■ BRIEF 1:
From the example of batch sizes in the mailing-list message below, list each level and the batch size it is given.
■ BRIEF 2:
Answer these questions using the mailing-list message below:
(a) What date does the design document in it carry?
(b) On how much storage can the counters at levels 0, 1, and 2 be kept?
(c) What global inaccuracy is given for Level 1?
(Beginning of EXCERPTED PASSAGE)
Re: [PATCH] mm: use per-numa-node atomics instead of percpu_counters

From: Mathieu Desnoyers
Date: Thu Mar 27 2025 - 16:35:46 EST


On 2025-03-26 19:36, Mateusz Guzik wrote:
[...]

Hell, it may be your patch as is can be easily repurposed to
decentralize the main percpu counter? I mean perhaps there is no need
for any fancy hierarchical structure.

Here is an initial attempt at a design document for the hierarchical
percpu counters. Feedback welcome!

Split Counters With Binary Tree Approximation Propagation
=========================================================

Mathieu Desnoyers <mathieu.desnoyers@xxxxxxxxxxxx>
March 27, 2025

* Propagation diagram when reaching batch size thresholds (± batch size):

Example diagram for 8 CPUs:

log2(8) = 3 levels

At each level, each pair propagates its values to the next level when
reaching the batch size thresholds.

Counters at levels 0, 1, 2 can be kept on a single byte (±128 range).
Counter at level 3 can be kept on a 32/64-bit counter.

Level 0: 0 1 2 3 4 5 6 7
| / | / | / | /
| / | / | / | /
| / | / | / | /
Level 1: 0 1 2 3
| / | /
| / | /
| / | /
Level 2: 0 1
| /
| /
| /
Level 3: 0


* Inaccuracy:

BATCH(level N): Level N batch size.

Example for BATCH(level 0) = 4

BATCH(level 0) = 4
BATCH(level 1) = 8
BATCH(level 2) = 16
BATCH(level N) = BATCH(level 0) * 2^N

per-counter global
inaccuracy inaccuracy
Level 0: ± 3 ± 24 (8 * 3)
Level 1: ± 7 ± 28 (4 * 7)
Level 2: ± 15 ± 30 (2 * 15)
Total: ------ ± 82 (log2(nr_cpus) * BATCH(level 0) * nr_cpus - Sum[0 .. log2(nr_cpus) - 1](nr_cpus / 2^n)

Thanks,

Mathieu

--
Mathieu Desnoyers
EfficiOS Inc.
https://www.efficios.com
(End of EXCERPTED PASSAGE)
(Beginning of RECORDS SHOWN)
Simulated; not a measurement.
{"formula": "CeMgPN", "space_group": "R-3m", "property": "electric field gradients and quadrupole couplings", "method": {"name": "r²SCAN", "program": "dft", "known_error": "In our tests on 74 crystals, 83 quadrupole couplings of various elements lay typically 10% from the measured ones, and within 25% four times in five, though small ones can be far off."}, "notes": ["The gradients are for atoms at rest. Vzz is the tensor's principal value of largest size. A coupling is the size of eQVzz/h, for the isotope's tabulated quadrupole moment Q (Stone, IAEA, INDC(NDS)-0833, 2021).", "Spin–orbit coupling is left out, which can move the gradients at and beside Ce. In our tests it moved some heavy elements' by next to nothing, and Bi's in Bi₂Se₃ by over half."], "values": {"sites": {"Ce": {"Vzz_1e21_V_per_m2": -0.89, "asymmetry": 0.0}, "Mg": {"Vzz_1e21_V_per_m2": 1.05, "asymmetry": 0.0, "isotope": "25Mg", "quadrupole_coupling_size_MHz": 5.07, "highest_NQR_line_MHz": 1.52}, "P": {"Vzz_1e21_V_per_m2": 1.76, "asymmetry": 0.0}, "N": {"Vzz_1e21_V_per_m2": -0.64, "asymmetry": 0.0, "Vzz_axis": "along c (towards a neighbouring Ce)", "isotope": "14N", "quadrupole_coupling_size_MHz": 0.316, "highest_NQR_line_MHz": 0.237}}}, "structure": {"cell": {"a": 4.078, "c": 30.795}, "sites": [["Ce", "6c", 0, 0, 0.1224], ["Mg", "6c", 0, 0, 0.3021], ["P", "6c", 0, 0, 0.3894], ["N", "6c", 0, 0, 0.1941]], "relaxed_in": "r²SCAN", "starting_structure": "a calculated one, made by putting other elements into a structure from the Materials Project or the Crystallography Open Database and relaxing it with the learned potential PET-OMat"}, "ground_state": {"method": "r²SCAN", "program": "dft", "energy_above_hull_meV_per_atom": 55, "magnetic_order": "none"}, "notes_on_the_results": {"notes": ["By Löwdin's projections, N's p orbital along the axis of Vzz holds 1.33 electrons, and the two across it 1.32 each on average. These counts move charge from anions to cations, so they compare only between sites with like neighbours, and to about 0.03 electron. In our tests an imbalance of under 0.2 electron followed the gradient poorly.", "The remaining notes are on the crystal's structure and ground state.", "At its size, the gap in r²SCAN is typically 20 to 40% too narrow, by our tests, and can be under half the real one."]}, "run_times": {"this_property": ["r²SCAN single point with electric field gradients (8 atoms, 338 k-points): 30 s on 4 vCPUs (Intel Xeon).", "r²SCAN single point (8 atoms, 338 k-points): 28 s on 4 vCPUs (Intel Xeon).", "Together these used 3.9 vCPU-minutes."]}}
(End of RECORDS SHOWN)
(Beginning of RECORDS SHOWN)
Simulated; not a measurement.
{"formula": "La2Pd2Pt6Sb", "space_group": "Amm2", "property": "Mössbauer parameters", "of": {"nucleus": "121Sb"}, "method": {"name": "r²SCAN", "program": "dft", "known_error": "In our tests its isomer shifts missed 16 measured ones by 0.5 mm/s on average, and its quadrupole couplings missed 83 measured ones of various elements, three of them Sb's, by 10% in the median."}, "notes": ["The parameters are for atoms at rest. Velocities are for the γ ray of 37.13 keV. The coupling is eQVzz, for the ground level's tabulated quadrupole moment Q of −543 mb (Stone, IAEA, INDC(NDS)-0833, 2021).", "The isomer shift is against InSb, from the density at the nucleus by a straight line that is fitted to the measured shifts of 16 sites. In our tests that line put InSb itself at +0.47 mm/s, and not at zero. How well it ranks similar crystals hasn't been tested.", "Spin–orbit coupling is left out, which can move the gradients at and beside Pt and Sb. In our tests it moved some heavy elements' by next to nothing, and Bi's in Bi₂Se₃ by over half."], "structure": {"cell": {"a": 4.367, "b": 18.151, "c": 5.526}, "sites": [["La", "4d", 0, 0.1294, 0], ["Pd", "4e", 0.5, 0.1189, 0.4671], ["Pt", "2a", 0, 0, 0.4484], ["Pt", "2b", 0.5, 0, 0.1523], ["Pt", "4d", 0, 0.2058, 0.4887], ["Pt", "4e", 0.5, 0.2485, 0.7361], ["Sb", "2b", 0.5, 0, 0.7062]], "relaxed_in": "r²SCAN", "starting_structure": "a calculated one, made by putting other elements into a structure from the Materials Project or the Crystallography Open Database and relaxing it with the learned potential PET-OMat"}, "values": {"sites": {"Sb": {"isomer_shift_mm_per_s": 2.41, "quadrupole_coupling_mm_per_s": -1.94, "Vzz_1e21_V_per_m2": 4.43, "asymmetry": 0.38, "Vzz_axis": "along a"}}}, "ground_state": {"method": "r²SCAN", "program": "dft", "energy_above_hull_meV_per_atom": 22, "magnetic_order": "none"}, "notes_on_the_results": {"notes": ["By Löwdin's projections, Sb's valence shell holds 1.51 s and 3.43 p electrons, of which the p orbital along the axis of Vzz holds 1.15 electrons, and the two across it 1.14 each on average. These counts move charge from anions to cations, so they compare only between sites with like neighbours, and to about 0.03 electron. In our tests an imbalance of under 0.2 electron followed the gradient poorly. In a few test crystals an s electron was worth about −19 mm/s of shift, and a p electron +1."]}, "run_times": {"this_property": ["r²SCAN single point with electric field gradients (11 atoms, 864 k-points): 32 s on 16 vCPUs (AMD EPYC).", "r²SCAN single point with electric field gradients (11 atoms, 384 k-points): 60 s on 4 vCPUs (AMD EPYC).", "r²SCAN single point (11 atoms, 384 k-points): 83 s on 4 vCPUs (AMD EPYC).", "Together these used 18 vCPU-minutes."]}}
(End of RECORDS SHOWN)
(Beginning of RECORDS SHOWN)
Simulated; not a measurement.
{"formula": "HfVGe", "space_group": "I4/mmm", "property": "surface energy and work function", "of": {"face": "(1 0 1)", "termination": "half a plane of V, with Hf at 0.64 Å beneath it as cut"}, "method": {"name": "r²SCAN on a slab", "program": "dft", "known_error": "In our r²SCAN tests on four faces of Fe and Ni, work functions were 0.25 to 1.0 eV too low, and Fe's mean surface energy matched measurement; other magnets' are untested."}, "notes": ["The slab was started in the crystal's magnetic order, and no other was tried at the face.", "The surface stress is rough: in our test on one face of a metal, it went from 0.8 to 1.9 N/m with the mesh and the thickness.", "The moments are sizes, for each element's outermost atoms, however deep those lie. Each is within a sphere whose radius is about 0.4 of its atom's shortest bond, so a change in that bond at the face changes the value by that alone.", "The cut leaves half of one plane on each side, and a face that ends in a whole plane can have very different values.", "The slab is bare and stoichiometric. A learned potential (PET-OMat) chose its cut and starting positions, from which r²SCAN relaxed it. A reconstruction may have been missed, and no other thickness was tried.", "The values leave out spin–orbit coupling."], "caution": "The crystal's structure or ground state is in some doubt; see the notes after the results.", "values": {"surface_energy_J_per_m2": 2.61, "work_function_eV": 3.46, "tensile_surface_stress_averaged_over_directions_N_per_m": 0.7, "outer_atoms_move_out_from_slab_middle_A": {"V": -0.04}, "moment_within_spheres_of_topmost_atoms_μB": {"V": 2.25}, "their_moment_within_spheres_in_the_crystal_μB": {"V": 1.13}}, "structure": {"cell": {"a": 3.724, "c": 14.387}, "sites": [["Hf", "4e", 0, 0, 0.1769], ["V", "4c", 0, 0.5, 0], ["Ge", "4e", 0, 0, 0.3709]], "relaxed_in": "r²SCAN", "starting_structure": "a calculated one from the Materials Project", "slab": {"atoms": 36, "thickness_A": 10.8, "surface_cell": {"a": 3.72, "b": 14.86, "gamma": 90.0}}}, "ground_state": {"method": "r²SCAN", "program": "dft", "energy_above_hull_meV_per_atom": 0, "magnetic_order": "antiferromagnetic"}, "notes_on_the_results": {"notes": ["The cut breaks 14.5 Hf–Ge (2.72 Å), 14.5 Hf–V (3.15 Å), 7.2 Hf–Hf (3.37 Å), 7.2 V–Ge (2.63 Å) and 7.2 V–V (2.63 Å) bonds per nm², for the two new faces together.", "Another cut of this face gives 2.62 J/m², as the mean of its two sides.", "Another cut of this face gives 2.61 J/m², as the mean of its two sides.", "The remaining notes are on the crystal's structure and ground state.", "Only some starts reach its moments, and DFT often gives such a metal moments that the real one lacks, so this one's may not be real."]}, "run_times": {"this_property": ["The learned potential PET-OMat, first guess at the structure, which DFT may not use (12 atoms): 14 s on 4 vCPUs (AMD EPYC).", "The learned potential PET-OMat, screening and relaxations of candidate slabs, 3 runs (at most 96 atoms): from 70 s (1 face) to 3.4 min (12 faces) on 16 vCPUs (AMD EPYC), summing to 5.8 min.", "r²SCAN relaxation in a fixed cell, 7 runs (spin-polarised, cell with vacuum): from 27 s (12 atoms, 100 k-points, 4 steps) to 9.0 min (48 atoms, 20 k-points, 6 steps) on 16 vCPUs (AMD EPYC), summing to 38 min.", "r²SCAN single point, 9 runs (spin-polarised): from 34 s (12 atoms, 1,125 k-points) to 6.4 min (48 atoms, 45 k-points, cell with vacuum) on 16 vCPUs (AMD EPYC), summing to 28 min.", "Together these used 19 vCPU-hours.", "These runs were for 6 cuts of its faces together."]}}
(End of RECORDS SHOWN)
■ RESPONSE 1:
Level 0: 4
Level 1: 8
Level 2: 16

■ RESPONSE 2:
(a) March 27, 2025
(b) A single byte (±128 range)
(c) ± 28 (4 * 7)